Since UHECRs are deflected by Galactic and Extra-Galactic magnetic fields, their arrival directions do not point to their sources. Previous analyses conducted on the arrival directions of high energy events ($E>32\,\text{EeV}$) recorded by the Surface Detector of the Pierre Auger Observatory have not shown significant anisotropies. The largest excess found in the first $19$ years of data - at the $4.0\,\sigma$ level - is in the region around Centaurus A, and it is also the driving force of a correlation of UHECR arrival directions with a catalog of Starburst Galaxies, which is at the $3.8\,\sigma$ level.
Since UHECRs are mainly nuclei, the lightest ones (least charged) are also the least deflected. While the mass of the events can be estimated better using the Fluorescence Detector of the Pierre Auger Observatory, the Surface Detector provides the necessary statistics needed for astrophysical studies.
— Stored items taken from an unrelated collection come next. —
crystal & symmetry & case & method & remark & formation energy from the elements [eV/atom] \\
\hline
NbTaO4 & Cm & sheet, 1 layer & LDA & doubtful: it includes the strain energy of another functional's geometry & -2.6 \\
orthorhombic Fe$_{2}$Cu$_{4}$PtNi & Amm2 & - & PBEsol & - & 0.0 \\
tetragonal CsAuI$_{2}$Cl & I4/mmm & - & PBE & - & -0.9 \\
monoclinic Mo$_{2}$Se$_{3}$Te & Cm & two-dimensional (2D) nanosheet, 1 layer & PBE & doubtful: it includes the strain energy of another functional's geometry & -0.6 \\
WTa2CN2 & Amm2 & - & PET-MAD-S 1.6 (machine-learned potential) & - & -0.9 \\
cubic Li$_{2}$AgSn & Fm-3m & - & MACE-MPA-0 (machine-learned potential) & - & -0.3 \\
tetragonal Na$_{2}$TaNbO$_{6}$ & P4/mmm & - & revPBE & - & -2.5 \\
WMoSTe3 & Pmc21 & sheet, 1 layer & rev-vdW-DF2 & - & -0.3 \\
DFT results

Ag2In5Sn (Cm), (010) facet, t_film = 6.4 Å
functional: optB88-vdW
work function Φ: 4.21 eV

Fe4ZnGa (C2/m), (110) facet, t_film = 7.0 Å
functional: r2SCAN meta-GGA
work function Φ: 4.66 eV

hcp Ba (P6_3/mmc), (10-10) facet, t_film = 3.8 Å
functional: TM
work function Φ: 2.51 eV
experimental value: Ba (Im-3m): work function = 2.52 eV (thermionic)

PbO2 (Pnma), (100) facet, t_film = 16.3 Å
functional: WC
remark: doubtful
work function Φ: 7.02 eV

MnFe4PtNi2 (Cm), (010) surface, 6.8 Å film
functional: GGA-PBEsol
work function Φ: 4.31 eV

Ta4AuC2As (P-6m2), (11-20) surface, 6.5 Å film
functional: r2SCAN meta-GGA
work function Φ: 4.03 eV

Zr3B4 (Immm), (010) surface, 8.8 Å film
functional: HSE06 hybrid DFT
work function Φ: 4.12 eV

HfZn8 (I4/mmm), (110) facet, t_film = 11.7 Å
functional: optB86b-vdW
work function Φ: 4.44 eV

BaPd2Ga (R-3m), (11-20) facet, t_film = 4.4 Å
functional: r²SCAN+SOC
work function Φ: 3.55 eV

CoCu2Al (R3m), (11-20) facet, t_film = 6.5 Å
functional: r2SCAN meta-GGA
work function Φ: 4.35 eV

BiTeS2O (P4/nmm), (100) surface, 11.8 Å film
functional: DFT-LDA
work function Φ: 4.85 eV

ZnP2 (Pna21), (010) surface, 5.1 Å film
functional: r2SCAN meta-GGA
remark: doubtful
work function Φ: 5.00 eV

TaNb2Si2 (P4/mbm), (100) facet, t_film = 13.4 Å
functional: r2SCAN meta-GGA
work function Φ: 4.29 eV

SrGe2 (R-3m), (11-20) facet, t_film = 6.2 Å
functional: PBEsol+D3(BJ)
work function Φ: 2.90 eV

TaW3, (010) film, about 9 Å thick ({110} on the underlying cubic axes), with Ti for the outermost Ta
functional: HSE06 hybrid DFT
work function Φ: 4.78 eV

FeCo4Ni7 (P-1), (001) facet, t_film = 12.0 Å
functional: r2SCAN meta-GGA
work function Φ: 5.00 eV

ScAu, (110) film, ca. 14 Å thick
functional: r2SCAN meta-GGA
work function Φ: 3.71 eV

CaCu2Al, (11-20) film, roughly 10 Å in thickness, outermost Al sites occupied by Ga
functional: vdW-DF-cx
work function Φ: 3.53 eV

Pd7Cu4Ga (P-3m1), (10-10) surface, 7.3 Å film
functional: HSE06 hybrid DFT
work function Φ: 4.89 eV

Ta2Co (I4/mcm), (100) facet, t_film = 9.1 Å
functional: SG4
work function Φ: 3.61 eV

LaPd2GeSb (P4/nmm), (110) facet, t_film = 6.7 Å
functional: mBEEF
work function Φ: 4.13 eV

TiTaMo2 (Cmcm), (001) facet, t_film = 9.0 Å
functional: DFT-LDA
work function Φ: 4.81 eV

TiCu3Al2 (P6_3/mmc), (10-10) facet, t_film = 10.6 Å
functional: r2SCAN meta-GGA
work function Φ: 4.41 eV

SrAl, (11-20) film, ca. 9 Å thick
functional: N12
work function Φ: 2.93 eV

MgSc3Zn (Cmcm), (110) facet, t_film = 9.1 Å
functional: HSE06 hybrid DFT
work function Φ: 3.32 eV

Sc2SiTe (R-3m), (10-10) surface, 6.8 Å film
functional: GGA-PBEsol
work function Φ: 3.25 eV

Zr2Co2Al (P4/mbm), (100) surface, 10.3 Å film
functional: GGA-PBEsol
work function Φ: 3.63 eV

VW (P4/nmm), (100) surface, 9.2 Å film
functional: GGA-PBEsol
work function Φ: 4.16 eV

Ru3Co (P63/mmc), (10-10) surface, 4.6 Å film
functional: vdW-DF3-opt1
work function Φ: 5.16 eV

TaW4S8Se2 (Cm), sheet, 2 ML
functional: optB88-vdW
work function Φ: 5.75 eV

Zr2BN (Cmcm), (001) facet, t_film = 6.4 Å
functional: r2SCAN meta-GGA
work function Φ: 3.36 eV

HfTi2AlN (Cmcm), (110) facet, t_film = 6.0 Å
functional: r2SCAN meta-GGA
work function Φ: 3.55 eV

Simulation summary

Task: estimate the PBE result for NdIr2B2 (space group Fddd).
Answer: density 12.03 g/cm³ and states at Fermi level 0.44 per eV per atom

Task: estimate the r²SCAN+D4 result for α-P4S4.
Answer: formation energy -0.16 eV/atom
Experimentally, P4S4 (phase not stated) has a formation enthalpy of -170.5 kJ/mol (298 K).

Task: estimate the PBE result for Eu3W2N7 (space group I4/mmm).
Answer: density 9.52 g/cm³, energy above competing phases 17 meV/atom, cohesive energy 5.72 eV/atom and states at Fermi level 0.90 per eV per atom

Task: estimate the HSE06 result for tetragonal SrSnO3 (space group I4/mcm).
Answer: calculated band gap 3.54 eV
Experimentally, SrSnO3 (Pnma) has an optical gap of 3.88 eV (298 K, direct allowed transition, undoped, UV-visible absorption).

Task: estimate the r²SCANh result for RbLuO2 (space group P63/mmc).
Answer: formation energy -2.96 eV/atom

Task: estimate the r²SCAN result for LiNi3H4 (space group Pm-3n).
Answer: formation energy -0.06 eV/atom

Q: What does PBE give for Cs4RbMnS4 (space group I222)?
A: The largest atomic moment is 3.28 μB, the magnetisation is 0.00 T and the lead of parallel spins over the best other order is -2.7 meV per magnetic atom.

Task: estimate the r²SCAN result for Cr(SO4)(OH) (space group C2/c).
Answer: largest atomic moment 2.39 μB, magnetisation 0.00 T and lead of parallel spins over the best other order -19 meV per magnetic atom

Q: What does r²SCAN give for Li7Ti2Ag6 (space group P-3m1)?
A: The formation energy is -0.05 eV/atom.

Q: What does r²SCAN+rVV10 give for Rb2TlBiS3 (space group P-1)?
A: The calculated band gap is 2.01 eV.

Q: What does HSE06 give for LiAlSiTe4 (space group I-4)?
A: The calculated least direct gap is 2.63 eV.

Q: What does optB86b-vdW give for Li2Pd (space group Fm-3m)?
A: The magnetic moment is 0.00 μB/atom.

Task: estimate the r²SCAN result for Pd6PtHg2Tl (space group Cmmm).
Answer: volume 16.6 Å³/atom

Task: estimate the HSE06 result for ScAsO4 (space group I41/a).
Answer: calculated band gap 5.59 eV

Q: What does PBE give for K3AlSb2 (space group Ibam)?
A: The volume is 38.8 Å³/atom.

Q: What does r²SCAN+U give for MgNiTiO4 (space group Imma)?
A: The formation energy is -2.57 eV/atom.

Q: What does r²SCAN give for NbAuAl (space group P63/mmc)?
A: The magnetic moment is 0.00 μB/atom.

Task: estimate the r²SCAN result for Y2Ga3Ge (space group Pmm2).
Answer: volume 20.6 Å³/atom

Q: What does r²SCAN give for LuMnNi4 (space group P63mc)?
A: The largest atomic moment is 4.06 μB, the magnetisation is 0.85 T, the size of the spin polarisation at Fermi level is 56 % and the lead of parallel spins over the best other order is 30 meV per magnetic atom.

Task: estimate the r²SCAN+U result for SrLaCoMnO6 (space group Cm).
Answer: volume 11.5 Å³/atom

Q: What does r²SCAN+rVV10 give for RbCuO2 (space group Cmcm)?
A: The shear modulus is 16 GPa and the Young's modulus is 43 GPa.

Q: What does HSEsol give for Sn5S2I6 (space group C2/m)?
A: The calculated least direct gap is 1.80 eV, the calculated band gap with spin-orbit coupling is 1.65 eV, the density is 5.43 g/cm³ and the energy above competing phases is 0 meV/atom.

Task: estimate the PBE result for NbIr2B2 (space group Cc) (no spin).
Answer: formation energy -0.50 eV/atom

Task: estimate the r²SCAN result for CoBe5 (space group P-3m1).
Answer: largest atomic moment 1.03 μB, magnetisation 0.21 T, size of the spin polarisation at Fermi level 47 % and lead of parallel spins over the best other order 3 meV per magnetic atom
DFT results

compound	symmetry	case	method	remark	ionization energy [eV]	measured
monoclinic Br2Cl3Na5 (100)	C2/m, No. 12	slab thickness = 9.1 Å	r2SCAN	-	6.70	-
orthorhombic tridymite (SiO2)	C2221	(110) surface, 13.2 Å film	r2SCAN+rVV10	-	6.77	SiO2 (amorphous): ionisation energy 9.4 eV
trigonal AlGaP2 (11-20)	P3m1, No. 156	slab thickness = 3.9 Å	LAK	-	6.19	-
CdHgSSe	R3m	(11-20) surface, 4.2 Å film	HSE03	-	6.02	-
rhombohedral GaS	R3m, No. 160	nanosheet, 1L nanosheet	LDA	-	6.49	GaS (P63/mmc): ionisation energy 6.5 eV (ultraviolet photoemission in ultrahigh vacuum)
In2AlP2As	Cm	(010) surface, 4.1 Å film	PBEsol	-	5.48	-
trigonal CaMgTe2 (11-20)	P3m1, No. 156	slab thickness = 7.1 Å	LAK	-	5.49	-
HfSSe	-	nanosheet	TPSS	-	5.89	-
MgV2O6	C2/m	(110) surface, 12.7 Å film	PBE	-	7.26	-
cubic BH4K (110)	F-43m, No. 216	slab thickness = 4.7 Å	HSE06+D3(BJ)	-	7.67	-
CdZnS2	R3m	(11-20) surface, 3.9 Å film	PBEsol	-	6.18	-
monoclinic In4SSe3	Cm, No. 8	nanosheet, 2-layer stack	LDA	doubtful	5.88	-
half-Heusler CoSbTi (110)	F-43m, No. 216	slab thickness = 6.2 Å	r2SCAN	-	4.33	-
tetragonal AgInTe2 (110)	I-42d, No. 122	slab thickness = 7.0 Å	r2SCAN	-	5.47	-
Pb4SnS4Se	I4mm	(100) surface, 6.4 Å film	HSEsol	-	4.81	-
beta-Ge3N4 (0001)	P63/m, No. 176	slab thickness = 7.7 Å	PBE0@PBE	-	7.17	-
orthorhombic Ca2O4Pb (010)	Pbam, No. 55	slab thickness = 4.9 Å	HSE06@PBE	-	6.08	-
orthorhombic CGe2Si3 (100)	Imm2, No. 44	slab thickness = 7.2 Å	MS2	-	5.00	-
Sb2SnZn	-	slab cut parallel to the (110) plane, thickness t ≈ 9 Å	HSE06@PBE	-	4.73	-
3C-CSi (110)	F-43m, No. 216	H-passivated thin film, t = 9.3 Å	HSE06@PBE	-	5.69	-
tetragonal CaCdF4 (101)	P4/mmm, No. 123	slab thickness = 9.5 Å	revPBE+D3(BJ)	-	7.93	-
CuPt-ordered AsIn2P (11-20)	R3m, No. 160	slab thickness = 6.3 Å	PBE	-	5.03	-
monoclinic LaO6Sc2Y (010)	Cm, No. 8	slab thickness = 6.8 Å	LDA	-	4.73	-
2H-AlN (11-20)	-	slab thickness = 6.3 Å	HSE06	-	6.67	AlN (P63mc): ionisation energy 9.5 eV (air-exposed epitaxial film, unchanged after sputter and anneal, synchrotron ARUPS)
orthorhombic AlAs3GaIn (010)	Imm2, No. 44	slab thickness = 8.3 Å	r2SCAN+D3(BJ)	-	5.24	-
orthorhombic Br2Cl3Cs3IRb3 (010)	Cmm2, No. 35	slab thickness = 8.7 Å	PBEsol	-	5.14	-
MgC2	I4/mmm	(001) surface, 11.2 Å film	PBEsol	doubtful: the cells may differ in a second way, such as a distortion that only some of them made, so their differences needn't come from the stated change	6.60	-
rutile O2Sn (001)	-	slab thickness = 4.9 Å	HSE06@PBE	-	7.65	O2Sn (P42/mnm): ionisation energy 7.9 eV (valence band maximum relative to vacuum)
Br6Na2Re	-	nanosheet	r2SCAN	-	6.82	-
cotunnite-type F2Pb (010)	-	slab thickness = 5.8 Å	r2SCAN	-	6.38	-
monoclinic MoS5SeW2	Cm, No. 8	nanosheet, 2-layer stack	r2SCAN+D3(BJ)	doubtful	5.14	-
orthorhombic GeS	-	nanosheet, 3-layer stack	LDA	-	5.29	GeS (orthorhombic layered, Pnma): ionisation energy 5.74 eV (XPS)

The introduction of novel mass-estimation techniques, such as machine learning models and an air-shower-universality based algorithm, will help in identifying high-rigidity events in the Surface Detector data of the Pierre Auger Observatory.
With this work, we present how event-per-event mass estimators can help enhance the sensitivity in the search for anisotropies in the arrival directions of UHECRs at small and intermediate angular scales using simulations.